> Your task: Write out precisely the lines beginning with the line that contains "O -6.305 2.067 10.551" and ending with the last line of the entries, and no other lines.

*** Dataset excerpts ***

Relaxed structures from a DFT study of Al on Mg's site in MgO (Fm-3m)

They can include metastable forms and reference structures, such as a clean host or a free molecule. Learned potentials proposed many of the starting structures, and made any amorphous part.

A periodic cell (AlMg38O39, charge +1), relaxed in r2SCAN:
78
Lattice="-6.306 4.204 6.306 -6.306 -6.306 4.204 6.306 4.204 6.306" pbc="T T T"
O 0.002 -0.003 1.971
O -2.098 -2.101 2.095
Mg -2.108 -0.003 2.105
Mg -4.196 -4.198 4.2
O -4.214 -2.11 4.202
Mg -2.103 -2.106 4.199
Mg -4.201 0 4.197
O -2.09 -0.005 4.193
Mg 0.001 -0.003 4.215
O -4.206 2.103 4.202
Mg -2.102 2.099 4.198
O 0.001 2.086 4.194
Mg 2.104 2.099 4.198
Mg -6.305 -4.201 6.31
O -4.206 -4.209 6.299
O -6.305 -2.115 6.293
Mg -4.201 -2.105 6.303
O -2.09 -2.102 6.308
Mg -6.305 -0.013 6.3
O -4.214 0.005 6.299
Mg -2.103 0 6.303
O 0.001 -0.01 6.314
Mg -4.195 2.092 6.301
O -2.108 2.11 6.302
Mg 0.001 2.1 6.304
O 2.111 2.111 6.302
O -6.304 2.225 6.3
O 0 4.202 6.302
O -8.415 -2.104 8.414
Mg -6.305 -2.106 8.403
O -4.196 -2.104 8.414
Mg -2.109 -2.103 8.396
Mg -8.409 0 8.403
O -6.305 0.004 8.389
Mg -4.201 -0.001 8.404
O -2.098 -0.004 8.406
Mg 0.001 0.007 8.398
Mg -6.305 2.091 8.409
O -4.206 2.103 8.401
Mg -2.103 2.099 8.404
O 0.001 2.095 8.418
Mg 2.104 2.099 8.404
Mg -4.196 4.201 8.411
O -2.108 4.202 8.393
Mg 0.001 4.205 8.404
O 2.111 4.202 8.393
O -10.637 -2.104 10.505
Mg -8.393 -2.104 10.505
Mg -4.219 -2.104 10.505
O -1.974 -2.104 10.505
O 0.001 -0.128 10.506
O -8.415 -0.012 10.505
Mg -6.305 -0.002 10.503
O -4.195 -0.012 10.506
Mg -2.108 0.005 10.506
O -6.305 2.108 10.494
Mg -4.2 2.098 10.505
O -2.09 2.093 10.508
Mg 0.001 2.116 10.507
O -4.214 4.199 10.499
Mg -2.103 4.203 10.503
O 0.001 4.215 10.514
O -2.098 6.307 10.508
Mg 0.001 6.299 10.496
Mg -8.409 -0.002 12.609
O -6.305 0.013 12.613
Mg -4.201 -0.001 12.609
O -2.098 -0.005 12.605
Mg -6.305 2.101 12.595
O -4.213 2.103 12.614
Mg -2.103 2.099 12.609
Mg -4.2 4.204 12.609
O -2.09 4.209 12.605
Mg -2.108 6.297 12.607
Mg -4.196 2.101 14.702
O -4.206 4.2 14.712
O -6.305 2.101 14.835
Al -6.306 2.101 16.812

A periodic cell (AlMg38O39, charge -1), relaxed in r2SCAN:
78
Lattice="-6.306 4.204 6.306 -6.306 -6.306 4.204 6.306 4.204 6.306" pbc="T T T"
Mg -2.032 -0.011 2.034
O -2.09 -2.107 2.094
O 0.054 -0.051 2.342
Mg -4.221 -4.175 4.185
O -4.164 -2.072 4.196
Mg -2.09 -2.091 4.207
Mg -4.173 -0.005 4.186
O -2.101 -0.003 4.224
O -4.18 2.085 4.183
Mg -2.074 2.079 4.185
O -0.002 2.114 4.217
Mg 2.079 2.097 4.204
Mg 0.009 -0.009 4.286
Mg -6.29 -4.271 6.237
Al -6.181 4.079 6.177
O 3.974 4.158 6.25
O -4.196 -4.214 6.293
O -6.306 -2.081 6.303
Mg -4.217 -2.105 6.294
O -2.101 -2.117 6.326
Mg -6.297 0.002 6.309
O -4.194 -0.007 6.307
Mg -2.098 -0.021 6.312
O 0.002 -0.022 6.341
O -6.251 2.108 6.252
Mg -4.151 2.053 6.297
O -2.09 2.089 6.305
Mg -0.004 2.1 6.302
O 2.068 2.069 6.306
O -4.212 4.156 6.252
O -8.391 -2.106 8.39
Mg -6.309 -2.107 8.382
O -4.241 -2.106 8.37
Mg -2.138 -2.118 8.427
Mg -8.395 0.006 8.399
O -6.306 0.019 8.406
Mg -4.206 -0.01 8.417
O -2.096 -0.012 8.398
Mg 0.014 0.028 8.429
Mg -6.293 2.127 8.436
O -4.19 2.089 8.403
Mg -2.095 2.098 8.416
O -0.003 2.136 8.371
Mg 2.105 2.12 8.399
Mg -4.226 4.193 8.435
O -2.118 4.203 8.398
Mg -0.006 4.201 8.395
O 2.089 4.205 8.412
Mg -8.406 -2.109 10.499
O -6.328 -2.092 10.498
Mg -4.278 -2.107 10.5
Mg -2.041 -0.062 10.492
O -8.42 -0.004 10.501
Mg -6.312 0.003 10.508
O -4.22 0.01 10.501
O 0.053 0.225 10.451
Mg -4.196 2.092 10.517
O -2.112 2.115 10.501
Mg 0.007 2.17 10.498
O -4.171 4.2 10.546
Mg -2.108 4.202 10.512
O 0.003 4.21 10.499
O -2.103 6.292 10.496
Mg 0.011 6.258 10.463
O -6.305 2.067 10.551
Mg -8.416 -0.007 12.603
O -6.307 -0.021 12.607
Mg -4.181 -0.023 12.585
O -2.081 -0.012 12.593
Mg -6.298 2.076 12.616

*** End of Dataset excerpts ***

> Written solution:
O -6.305 2.067 10.551
Mg -8.416 -0.007 12.603
O -6.307 -0.021 12.607
Mg -4.181 -0.023 12.585
O -2.081 -0.012 12.593
Mg -6.298 2.076 12.616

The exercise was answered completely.